**Document excerpt:**

*** Block opens ***

GOMA, Congo, Monday (Reuters) Fighting between rival army factions ended days of relative calm in eastern Congo on Sunday, while Rwanda withdrew a threat to send troops into the country.

Soldiers loyal to the Congolese government fought dissident units around the deserted Congolese farming town of Kanyabayonga.

Iliane Nabaa, a U.N. spokeswoman in the capital Kinshasa, said the clashes started at around 0600 local time (0400 GMT).

There were also credible reports of fighting between rebel fighters and the pro-Kinshasa Mai Mai militia around Nyabiondo, some 50 km (31 miles) to the southwest, U.N. spokeswoman Jacqueline Chenard said.

Congo's fragile transitional government and its fractious army is struggling to impose order in the border region with Rwanda, where the U.N. says at least 100,000 people have been displaced by recent clashes between rival army factions.

Fighting erupted over a week ago between government reinforcements sent to the east and RCD-Goma, a faction backed by Rwanda during Congo's five-year war but now meant to be part of the national army.

*** Block closes ***

**Brief A:** According to the news report on fighting in eastern Congo, which faction did Rwanda back during Congo's five-year war?
**Brief B:** List every number written in digits in the news report on fighting in eastern Congo, along with what each one refers to.

**Given information:**
*** Block opens ***

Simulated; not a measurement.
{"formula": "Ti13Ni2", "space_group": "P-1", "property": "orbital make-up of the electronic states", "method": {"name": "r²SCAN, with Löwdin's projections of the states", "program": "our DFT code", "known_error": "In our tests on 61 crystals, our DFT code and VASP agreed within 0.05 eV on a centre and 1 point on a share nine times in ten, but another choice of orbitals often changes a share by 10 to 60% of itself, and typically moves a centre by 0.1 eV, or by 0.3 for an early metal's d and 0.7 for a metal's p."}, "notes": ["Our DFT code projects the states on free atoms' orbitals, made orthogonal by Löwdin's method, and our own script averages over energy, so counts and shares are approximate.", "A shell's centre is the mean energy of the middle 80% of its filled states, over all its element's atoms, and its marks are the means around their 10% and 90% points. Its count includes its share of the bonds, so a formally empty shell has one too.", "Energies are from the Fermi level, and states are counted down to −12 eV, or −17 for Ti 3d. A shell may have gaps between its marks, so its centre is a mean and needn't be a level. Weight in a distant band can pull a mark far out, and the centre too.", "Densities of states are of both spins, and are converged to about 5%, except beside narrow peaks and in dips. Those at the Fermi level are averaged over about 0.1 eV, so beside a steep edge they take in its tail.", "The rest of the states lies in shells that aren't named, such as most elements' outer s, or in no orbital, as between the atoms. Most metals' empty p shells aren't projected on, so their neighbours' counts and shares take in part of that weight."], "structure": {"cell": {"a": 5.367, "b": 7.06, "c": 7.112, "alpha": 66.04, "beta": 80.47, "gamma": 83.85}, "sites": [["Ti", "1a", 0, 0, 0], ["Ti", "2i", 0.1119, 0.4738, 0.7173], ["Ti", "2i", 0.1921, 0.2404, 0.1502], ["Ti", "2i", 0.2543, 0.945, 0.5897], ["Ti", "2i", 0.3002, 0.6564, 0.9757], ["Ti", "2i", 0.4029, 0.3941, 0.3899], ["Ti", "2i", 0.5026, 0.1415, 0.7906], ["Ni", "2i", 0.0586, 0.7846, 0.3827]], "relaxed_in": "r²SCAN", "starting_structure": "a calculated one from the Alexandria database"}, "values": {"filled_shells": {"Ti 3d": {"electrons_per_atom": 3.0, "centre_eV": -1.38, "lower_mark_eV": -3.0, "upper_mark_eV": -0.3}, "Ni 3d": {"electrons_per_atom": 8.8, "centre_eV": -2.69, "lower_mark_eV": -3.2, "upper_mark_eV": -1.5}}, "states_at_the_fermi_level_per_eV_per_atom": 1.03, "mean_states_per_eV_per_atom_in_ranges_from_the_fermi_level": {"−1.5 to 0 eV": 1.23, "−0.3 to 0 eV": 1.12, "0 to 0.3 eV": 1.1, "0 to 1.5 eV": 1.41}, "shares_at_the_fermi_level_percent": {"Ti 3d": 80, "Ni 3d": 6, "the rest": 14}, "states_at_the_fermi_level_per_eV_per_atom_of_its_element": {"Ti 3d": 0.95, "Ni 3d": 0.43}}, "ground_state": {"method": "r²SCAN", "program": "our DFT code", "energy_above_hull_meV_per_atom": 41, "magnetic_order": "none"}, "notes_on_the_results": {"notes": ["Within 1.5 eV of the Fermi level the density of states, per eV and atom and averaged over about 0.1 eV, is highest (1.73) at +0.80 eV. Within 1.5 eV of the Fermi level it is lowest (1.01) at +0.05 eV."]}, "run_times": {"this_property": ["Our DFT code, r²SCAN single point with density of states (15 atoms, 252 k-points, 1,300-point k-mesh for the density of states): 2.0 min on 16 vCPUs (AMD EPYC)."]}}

*** Block closes ***
*** Block opens ***

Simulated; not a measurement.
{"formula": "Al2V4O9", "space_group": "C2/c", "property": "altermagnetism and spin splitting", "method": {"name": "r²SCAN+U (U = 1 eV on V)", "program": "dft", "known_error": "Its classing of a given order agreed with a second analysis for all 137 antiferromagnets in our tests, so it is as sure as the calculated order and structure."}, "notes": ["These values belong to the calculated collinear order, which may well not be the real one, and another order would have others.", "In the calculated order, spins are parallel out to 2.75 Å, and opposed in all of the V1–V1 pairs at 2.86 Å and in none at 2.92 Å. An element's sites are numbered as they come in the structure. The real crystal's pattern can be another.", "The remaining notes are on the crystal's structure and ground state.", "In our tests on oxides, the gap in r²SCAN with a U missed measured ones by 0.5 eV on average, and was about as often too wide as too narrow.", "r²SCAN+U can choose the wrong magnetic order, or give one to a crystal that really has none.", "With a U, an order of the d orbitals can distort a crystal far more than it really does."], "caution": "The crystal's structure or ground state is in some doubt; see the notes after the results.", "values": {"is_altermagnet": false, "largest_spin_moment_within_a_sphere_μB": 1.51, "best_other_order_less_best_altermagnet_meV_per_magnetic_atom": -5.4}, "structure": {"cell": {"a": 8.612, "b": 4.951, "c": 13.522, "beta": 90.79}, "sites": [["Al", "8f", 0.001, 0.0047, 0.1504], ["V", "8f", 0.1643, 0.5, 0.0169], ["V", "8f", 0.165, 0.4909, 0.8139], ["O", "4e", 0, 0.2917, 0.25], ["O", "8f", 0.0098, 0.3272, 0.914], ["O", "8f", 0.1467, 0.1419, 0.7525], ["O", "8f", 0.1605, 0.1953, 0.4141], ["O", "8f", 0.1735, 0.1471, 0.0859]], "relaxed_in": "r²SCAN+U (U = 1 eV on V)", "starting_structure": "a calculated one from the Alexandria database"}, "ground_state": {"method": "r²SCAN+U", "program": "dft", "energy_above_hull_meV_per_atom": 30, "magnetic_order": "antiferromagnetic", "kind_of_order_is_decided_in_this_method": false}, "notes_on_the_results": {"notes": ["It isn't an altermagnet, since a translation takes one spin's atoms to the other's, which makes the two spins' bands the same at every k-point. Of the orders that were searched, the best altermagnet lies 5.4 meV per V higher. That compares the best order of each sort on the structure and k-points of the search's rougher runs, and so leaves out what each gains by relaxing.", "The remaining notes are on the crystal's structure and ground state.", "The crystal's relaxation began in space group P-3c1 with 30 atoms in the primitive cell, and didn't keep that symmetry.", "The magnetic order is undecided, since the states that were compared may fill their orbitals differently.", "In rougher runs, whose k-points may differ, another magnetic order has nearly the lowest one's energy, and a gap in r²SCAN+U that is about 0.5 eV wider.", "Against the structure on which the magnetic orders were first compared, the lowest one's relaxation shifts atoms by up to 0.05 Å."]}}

*** Block closes ***

**Task answer A:** RCD-Goma.

**Task answer B:**
- 0600: the approximate local time at which the clashes started
- 0400: the same time in GMT
- 50: the approximate distance in km to the southwest at which Nyabiondo lies
- 31: the same distance in miles
- 100,000: the minimum number of people the U.N. says have been displaced by recent clashes